→ **Task directions**
Answer these questions from the excerpt on web claim extraction:
1. What founding date does the excerpt give for the Museum of Antigua and Barbuda?
2. Who holds the role of Curator in the staff data?
3. Under "Limitations," what affects data freshness?
Segment Start: Excerpt
From `schemas/20251121/linkml/modules/classes/WebClaim.yaml`:

| Claim Type | Description |
|------------|-------------|
| `full_name` | Official institution name |
| `description` | Institution description/mission |
| `phone` | Phone number |
| `email` | Email address |
| `address` | Physical address |
| `website` | Official website URL |
| `founding_date` | Year or date founded |
| `parent_organization` | Managing/parent organization |
| `opening_hours` | Hours of operation |
| `social_media` | Social media URLs |

## Example: Museum of Antigua and Barbuda

### Extracted Claims

| Claim Type | Value | XPath |
|------------|-------|-------|
| `founding_date` | 1985 | `/html/body/div/div[3]/div/div/div/h5[1]` |
| `address` | Long Street, St. John's, Antigua | `/html/body/div/div[3]/div/div/div/h5[9]` |
| `phone` | 1-268-462-4930 | `/html/body/div/div[3]/div/div/div/h5[18]` |
| `parent_organization` | Historical and Archaeological Society of Antigua and Barbuda | `/html/body/div/div[3]/div/div/div/h5[20]` |

### Staff Data (from separate page)

| Role | Name | XPath |
|------|------|-------|
| Curator | Dian Andrews | `/html/body/div/div[3]/div/div/div/h5[3]` |
| Research Librarian | Myra Piper | `/html/body/div/div[3]/div/div/div/h5[4]` |
| Board Chairperson | Walter Berridge | `/html/body/div/div[3]/div/div/div/h5[25]` |
| Board President | Reg Murphy | `/html/body/div/div[3]/div/div/div/h5[26]` |

## Comparison with Playwright Method

| Aspect | Firecrawl MCP | Playwright Script |
|--------|---------------|-------------------|
| **Setup** | None (MCP ready) | Python + Playwright install |
| **Speed** | Fast (cached) | Slower (full render) |
| **JS Support** | Limited | Full |
| **Screenshots** | No | Yes |
| **Archival** | Manual save | Automatic |
| **Best For** | Static HTML sites | SPAs, JS-heavy sites |

## Related Documentation

- `AGENTS.md` Rule 6: WebObservation Claims MUST Have XPath Provenance
- `.opencode/WEB_OBSERVATION_PROVENANCE_RULES.md` - Complete provenance rules
- `schemas/20251121/linkml/modules/classes/WebClaim.yaml` - Schema definition
- `scripts/fetch_website_playwright.py` - Full Playwright archiving script
- `scripts/add_xpath_provenance.py` - XPath verification script

## Limitations

1. **No JavaScript rendering** - Sites requiring JS won't work well
2. **Manual archiving** - HTML must be saved manually (vs automatic with Playwright)
3. **No screenshots** - Cannot capture visual state
4. **Cache dependency** - Firecrawl caching affects data freshness

For complex sites or when screenshots are needed, use the full Playwright workflow instead.
Segment End: Excerpt
Segment Start: Supplied data
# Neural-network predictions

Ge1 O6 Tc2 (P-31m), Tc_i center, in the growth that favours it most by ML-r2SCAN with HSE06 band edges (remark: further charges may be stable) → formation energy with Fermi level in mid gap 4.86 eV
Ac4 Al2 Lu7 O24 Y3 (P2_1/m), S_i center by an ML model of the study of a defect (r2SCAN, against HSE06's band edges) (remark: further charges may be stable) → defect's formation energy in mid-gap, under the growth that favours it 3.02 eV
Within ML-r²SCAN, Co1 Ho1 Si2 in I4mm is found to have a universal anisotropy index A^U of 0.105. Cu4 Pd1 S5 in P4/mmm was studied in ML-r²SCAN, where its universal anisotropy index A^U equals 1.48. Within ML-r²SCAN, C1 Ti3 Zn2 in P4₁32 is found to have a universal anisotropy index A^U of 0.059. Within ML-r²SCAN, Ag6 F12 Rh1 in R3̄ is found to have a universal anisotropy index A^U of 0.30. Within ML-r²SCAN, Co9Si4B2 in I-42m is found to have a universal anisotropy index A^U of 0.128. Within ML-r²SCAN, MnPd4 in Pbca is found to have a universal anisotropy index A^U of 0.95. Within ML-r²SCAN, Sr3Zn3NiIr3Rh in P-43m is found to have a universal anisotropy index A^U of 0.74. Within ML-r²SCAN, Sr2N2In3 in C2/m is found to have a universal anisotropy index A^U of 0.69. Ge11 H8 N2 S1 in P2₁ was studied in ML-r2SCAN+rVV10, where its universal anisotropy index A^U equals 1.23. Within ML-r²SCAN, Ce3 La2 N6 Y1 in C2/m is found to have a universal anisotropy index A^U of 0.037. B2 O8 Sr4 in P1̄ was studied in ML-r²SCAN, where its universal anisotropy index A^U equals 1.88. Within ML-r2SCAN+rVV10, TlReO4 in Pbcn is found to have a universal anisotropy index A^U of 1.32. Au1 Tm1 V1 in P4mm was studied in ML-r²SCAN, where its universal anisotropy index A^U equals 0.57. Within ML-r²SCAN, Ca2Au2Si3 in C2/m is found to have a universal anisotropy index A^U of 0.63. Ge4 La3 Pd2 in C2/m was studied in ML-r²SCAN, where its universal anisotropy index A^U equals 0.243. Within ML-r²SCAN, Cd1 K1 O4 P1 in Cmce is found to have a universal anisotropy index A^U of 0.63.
Segment End: Supplied data
→ **Output of the task**
1. 1985
2. Dian Andrews
3. Firecrawl caching